Downhill Racer doesn't seem to be about anything particularly important, yet there is an aura of importance surrounding its emphasis on winning and use of the Olympics as an end goal. David Chappellet (Robert Redford) is an arrogant, self-righteous, play only to win racer, but not the boisterous in-your-face type of athlete that we get in the modern era of sports-entertainment. Rather quite the opposite; quiet, often emotionless, not much to offer the world except his overdeveloped profession of downhill skiing - he's not acting in Hollywood films or demonstrating an aptitude for hosting television. Along the way he meets Carole (Camilla Sparv), the hottie in the room everybody wants a piece of - she brings the most emotion out of him we'll see, more than his coach Eugene Claire (Gene Hackman).
Other critics are taken by the imitation of life in this movie, by Redford's intention to make a film about the American ideal of winning, how well it captures it. I am not so fond of its emptiness and find it has less of a place on film. However, if you're coming just for the skiing, you won't be disappointed, there's an abundance of it. Some are going to try looking past it and see it as a movie about something beneath the skiing, that 'downhill racer' is metaphorical for... yada yada, cut the BS. We spend the majority of time looking at ski races, so no matter how much writer James Salter says he was uninterested in sports, director Michael Ritchie ultimately put out a movie that showed a majority of sports, and nothing about the context it was shown says it was anything more than competition and the suspense of competition, particularly the ending, which felt like an emptier Rocky conclusion, which also has more substance in human drama than this film.
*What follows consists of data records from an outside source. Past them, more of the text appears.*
O 8.591 4.135 11.685
O 3.33 6.759 11.938
O 0.726 7.464 11.997
Si 9.625 7.701 12.022
O 4.88 9.933 12.115
O 5.355 5.005 12.315
O 2.858 1.17 12.749
O 8.89 6.475 12.757
O 9.333 8.937 13.142
Lu 10.12 0.976 13.496
Ta 8.749 4.688 13.486
Si 5.372 4.285 13.774
O 5.338 2.669 13.902
O 9.171 2.869 14.039
O 7.967 0.448 14.155
O 7.016 4.551 14.235
O 4.175 4.949 14.593
O 6.188 8.697 14.587
Ta 8.074 9.174 14.641
Lu 3.317 1.78 14.687
O 10.201 5.171 14.734
O 1.064 1.609 14.788
O 3.734 10.241 15
Lu 7.202 2.274 15.294
Si 5.063 9.532 15.498
O 8.444 7.076 15.645
Lu 0.379 3.269 15.843
O 1.911 7.766 15.8
Lu 3.677 6.406 15.964
O 9.075 9.605 16.113
Hf 0.343 6.596 16.167
O 6.047 0.075 16.274
O 1.765 5.207 16.449
O 5.883 6.139 16.418
O 5.804 3.176 16.496
O 2.629 2.761 16.583
O 8.768 3.189 16.665
O 4.546 8.502 16.71
Si 7.303 6.784 16.752
Lu 2.156 9.304 17.411
O 0.198 8.089 17.721
O 7.308 8.115 17.757
Hf 5.741 4.356 17.936
O 0.446 0.196 18.027
O 3.901 5.557 17.99
O 7.659 5.668 17.976
O 10.343 5.689 17.97
O 0.461 3.151 18.083
Hf 2.469 3.908 18.126
O 3.872 0.063 18.179
Hf 9.286 9.527 18.225
Hf 5.718 9.702 18.213
O 7.548 0.191 18.258
Hf 9.105 4.049 18.468
O 4.347 3.129 18.804
O 7.142 3.273 18.952
O 2.359 7.919 19.07
Hf 0.38 6.853 19.512
O 5.497 8.09 19.534
Hf 0.518 1.532 19.596
Hf 3.753 1.393 19.685
Hf 7.611 1.522 19.745
Hf 3.867 6.744 19.666
Hf 7.385 6.905 19.693
O 9.12 8.044 19.707
O 2.163 2.69 19.786
O 9.321 2.659 19.924
O 5.695 0.493 20.037
O 2.092 5.549 20.045
O 5.731 5.566 20.049
O 9.264 0.184 20.095
O 9.097 5.517 20.143
O 2.114 0.227 20.19
O 0.416 1.425 21.775
O 3.907 1.425 21.775
O 7.413 1.42 21.773
O 0.419 6.672 21.756
O 3.902 6.673 21.757
O 7.413 6.667 21.754
O 0.414 4.143 21.968
O 3.914 4.144 21.968
O 7.414 4.138 21.959
O 0.417 9.397 21.958
O 3.913 9.397 21.958
O 7.414 9.393 21.951
Hf 2.164 5.26 22.247
Hf 5.665 5.255 22.242
Hf 9.164 5.254 22.242
Hf 2.164 0.016 22.255
Hf 5.665 0.011 22.25
Hf 9.166 0.01 22.251
Hf 0.416 7.92 23.343
Hf 3.913 7.922 23.343
Hf 7.415 7.919 23.337
Hf 0.414 2.673 23.362
Hf 3.914 2.674 23.361
Hf 7.414 2.671 23.358
O 2.163 1.378 23.738
O 5.664 1.375 23.728
O 9.164 1.373 23.73
O 2.163 6.628 23.721
O 5.662 6.626 23.708
O 9.165 6.623 23.71
O 2.164 3.823 23.781
O 5.667 3.82 23.78
O 9.161 3.818 23.779
O 2.164 9.07 23.774
O 5.666 9.066 23.77
O 9.163 9.063 23.768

Undoubtedly, the third act really brings things together where the first failed and the second was good, just good. In fact that's what really intrigued me most about this film - when the first 30 minutes of a movie don't do it for me, the rest usually doesn't - Downhill Racer gradually becomes more interesting. Chappellet has an in-house rivalry with teammate Johnny Creech (Jim McMullan), and before the big showdown at the Olympics, they settle their score amongst one another, resulting in the clearest personification we get of Chappellet and what this whole competitive business means to him. It's also worth noting a certain level of competition felt between David and his father in select quiet scenes, with not much more than an expression of fatherly disconcert, 'how yah gonna make money doin' this?' Though Chappellet seems less thrown off and more frustrated.
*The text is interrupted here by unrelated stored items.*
Si 7.687 9.609 8.327
Si 11.531 9.609 8.327
Si 0 13.453 8.327
Si 3.844 13.453 8.327
Si 7.687 13.453 8.327
Si 11.531 13.453 8.327
Si 3.862 0 9.688
Si 7.624 0 9.683
Si 11.545 0 9.685
Si 15.311 0 9.681
Si 3.905 3.842 9.68
Si 7.672 3.842 9.686
Si 11.589 3.844 9.686
Si 15.355 3.844 9.686
Si 3.859 7.687 9.685
Si 7.629 7.687 9.678
Si 11.558 7.687 9.679
Si 15.312 7.687 9.682
Si 3.904 11.533 9.68
Si 7.672 11.533 9.686
Si 11.589 11.531 9.686
Si 15.355 11.531 9.686
Si 1.89 0 10.94
Si 9.576 0 10.943
Si 1.951 3.844 10.939
Si 1.89 7.687 10.943
Si 9.589 7.687 10.925
Si 1.951 11.531 10.94
Si 9.634 3.844 10.952
Si 9.634 11.531 10.952
Si 5.74 0 11.148
Si 13.425 0 11.139
Si 5.791 3.834 11.136
Si 13.478 3.848 11.144
Si 5.742 7.687 11.134
Si 13.43 7.687 11.144
Si 5.791 11.54 11.135
Si 13.478 11.526 11.144
Si 1.923 1.923 12.266
Si 9.611 1.918 12.276
Si 1.922 5.764 12.269
Si 9.645 5.776 12.253
Si 1.923 9.61 12.269
Si 9.645 9.599 12.252
Si 1.923 13.452 12.267
Si 9.611 13.457 12.277
Si 13.456 1.922 12.546
Si 5.755 5.759 12.533
Si 5.754 9.615 12.532
Si 13.456 13.453 12.546
Si 5.77 1.92 12.561
Si 13.446 5.767 12.557
Si 13.446 9.607 12.557
Si 5.77 13.454 12.56
Si 7.801 5.802 13.745
Si 7.801 9.571 13.744
Si 0.107 1.815 13.801
Si 7.8 1.802 13.821
Si 3.735 2.029 13.806
Si 11.434 2.022 13.805
Si 3.739 5.654 13.803
Si 11.407 5.718 13.795
Si 0.104 5.872 13.802
Si 0.104 9.501 13.803
Si 3.739 9.722 13.803
Si 11.407 9.657 13.795
Si 3.736 13.349 13.806
Si 11.434 13.352 13.805
Si 0.107 13.558 13.801
Si 7.799 13.571 13.821
Si 2.842 0.001 14.537
Si 0.99 3.845 14.538
Si 8.726 3.813 14.539
Si 2.863 7.688 14.533
Si 0.991 11.529 14.538
Si 8.724 11.56 14.539
Si 10.553 0 14.551
Si 8.465 7.687 15.004
Si 10.872 7.688 14.993
Si 10.939 3.863 15.224
Si 10.937 11.511 15.223
Si 0.617 -0.001 15.262
Si 8.328 -0.001 15.282
Si 3.215 3.843 15.266
Si 0.642 7.687 15.256
Si 3.216 11.533 15.266
H 5.955 7.685 16.89
Si 7.429 7.696 17.098
Si 11.641 7.688 17.203
H 13.127 7.687 17.214
H 7.815 6.493 17.879
H 11.145 6.48 17.911
H 7.8 8.92 17.854
H 11.146 8.897 17.91

A slab (H38Si114), relaxed in r2SCAN+rVV10 with the first 64 atoms held:
152
Lattice="15.3748 0 0 0 15.3748 0 0 0 27.5" pbc="T T F"
H 1.922 0.789 6
H 5.766 0.789 6
H 9.609 0.789 6
H 13.453 0.789 6
H 1.922 3.055 6
H 5.766 3.055 6
H 9.609 3.055 6
H 13.453 3.055 6
H 1.922 4.633 6
H 5.766 4.633 6
H 9.609 4.633 6
H 13.453 4.633 6
H 1.922 6.899 6
H 5.766 6.899 6
H 9.609 6.899 6
H 13.453 6.899 6
H 1.922 8.476 6
H 5.766 8.476 6
H 9.609 8.476 6
H 13.453 8.476 6
H 1.922 10.742 6
H 5.766 10.742 6
H 9.609 10.742 6
H 13.453 10.742 6
H 1.922 12.32 6
H 5.766 12.32 6
H 9.609 12.32 6
H 13.453 12.32 6
H 1.922 14.586 6
H 5.766 14.586 6
H 9.609 14.586 6
H 13.453 14.586 6
Si 1.922 1.922 6.968
Si 5.766 1.922 6.968
Si 9.609 1.922 6.968
Si 13.453 1.922 6.968
Si 1.922 5.766 6.968
Si 5.766 5.766 6.968
Si 9.609 5.766 6.968
Si 13.453 5.766 6.968
Si 1.922 9.609 6.968
Si 5.766 9.609 6.968
Si 9.609 9.609 6.968
Si 13.453 9.609 6.968
Si 1.922 13.453 6.968
Si 5.766 13.453 6.968
Si 9.609 13.453 6.968
Si 13.453 13.453 6.968
Si 0 1.922 8.327
Si 3.844 1.922 8.327
Si 7.687 1.922 8.327
Si 11.531 1.922 8.327
Si 0 5.766 8.327
Si 3.844 5.766 8.327
Si 7.687 5.766 8.327
Si 11.531 5.766 8.327
Si 0 9.609 8.327
Si 3.844 9.609 8.327
Si 7.687 9.609 8.327
Si 11.531 9.609 8.327
Si 0 13.453 8.327
Si 3.844 13.453 8.327
Si 7.687 13.453 8.327
Si 11.531 13.453 8.327
Si 3.866 -0.002 9.69
Si 7.632 0 9.693
Si 11.54 0.002 9.692
Si 15.311 0.001 9.682
Si 3.9 3.841 9.674
Si 7.675 3.85 9.69
Si 11.591 3.846 9.687
Si 15.358 3.842 9.682
Si 3.864 7.688 9.684
Si 7.628 7.686 9.682
Si 11.554 7.685 9.679
Si 15.319 7.685 9.675
Si 3.903 11.533 9.678
Si 7.662 11.528 9.685
Si 11.585 11.53 9.683
Si 15.361 11.533 9.683
Si 1.951 3.839 10.939
Si 1.895 7.689 10.938
Si 9.589 7.702 10.937
Si 1.953 11.532 10.942
Si 9.63 11.544 10.947
Si 1.891 15.371 10.94
Si 9.643 3.856 10.964
Si 9.58 15.372 10.972
Si 13.423 0 11.138
Si 5.783 3.832 11.126
Si 13.483 3.831 11.138
Si 5.741 7.699 11.142
Si 13.434 7.682 11.126
Si 5.778 11.538 11.137
Si 13.48 11.541 11.128
Si 5.743 15.359 11.154
Si 1.921 1.918 12.266
Si 9.608 1.934 12.289
Si 1.919 5.764 12.259
Si 9.611 5.803 12.282
Si 1.919 9.608 12.268
Si 9.551 9.613 12.253
Si 9.557 13.447 12.296
Si 1.919 13.453 12.273
Si 5.755 1.919 12.545
Si 5.725 5.755 12.515
Si 13.475 5.758 12.533
Si 5.763 9.623 12.547
Si 13.475 9.61 12.515
Si 13.45 13.455 12.546
Si 13.451 1.915 12.559
Si 5.785 13.441 12.572
Si 11.429 9.682 13.711
Si 0.108 1.805 13.805
Si 7.772 1.808 13.811
Si 3.732 2.023 13.804
Si 11.422 2.016 13.816
Si 11.466 5.622 13.809
Si 3.723 5.655 13.802
Si 7.744 5.792 13.754
Si 0.114 5.867 13.801
Si 0.105 9.501 13.799
Si 3.736 9.724 13.802
Si 7.786 9.726 13.785
Si 3.741 13.338 13.802
Si 7.804 13.387 13.842
Si 11.408 13.384 13.772
Si 0.099 13.559 13.803
Si 10.502 0.005 14.543
Si 0.993 3.834 14.536
Si 8.679 3.811 14.546
Si 2.852 7.695 14.531
Si 10.68 7.662 14.515
Si 0.98 11.532 14.542
Si 2.856 15.363 14.54
Si 8.341 7.73 14.951
Si 10.637 11.512 15.014
Si 8.288 15.32 15.165
Si 3.216 3.839 15.264
Si 10.904 3.832 15.266
Si 0.625 7.686 15.259
Si 3.204 11.531 15.265
Si 8.241 11.523 15.253
Si 0.63 15.368 15.267
H 13.354 11.368 16.603
Si 11.909 11.391 16.973
Si 7.795 7.65 17.225
H 6.326 7.83 17.353
H 11.6 10.135 17.709
H 8.174 6.319 17.768
H 11.667 12.555 17.863
H 8.499 8.715 17.978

The final race for the Gold Medal is everything you could hope for, nail-biting suspense. I wouldn't be surprised if William Friedkin admitted to getting his speedy influence for POV shots in The French Connection from this film - between that and the disorientation of the editing, the audience is left helpless to imagine what difficulty it is controlling high speeds, and hoping to some degree that the racers make it to the finish line. Early on, Ritchie, DP Brian Probyn, editor Richard Harris, and the stunt skiers establish a visual style that signals to the audience when the racer is losing control; we see the road is bumpy, skis coming off the ground, cuts quick, shots tight. A solid race to the finish line looks smoother with less turbulence. How this affects the psyche of the final race is everything a film student should focus on - subtle, long-term, effective planning.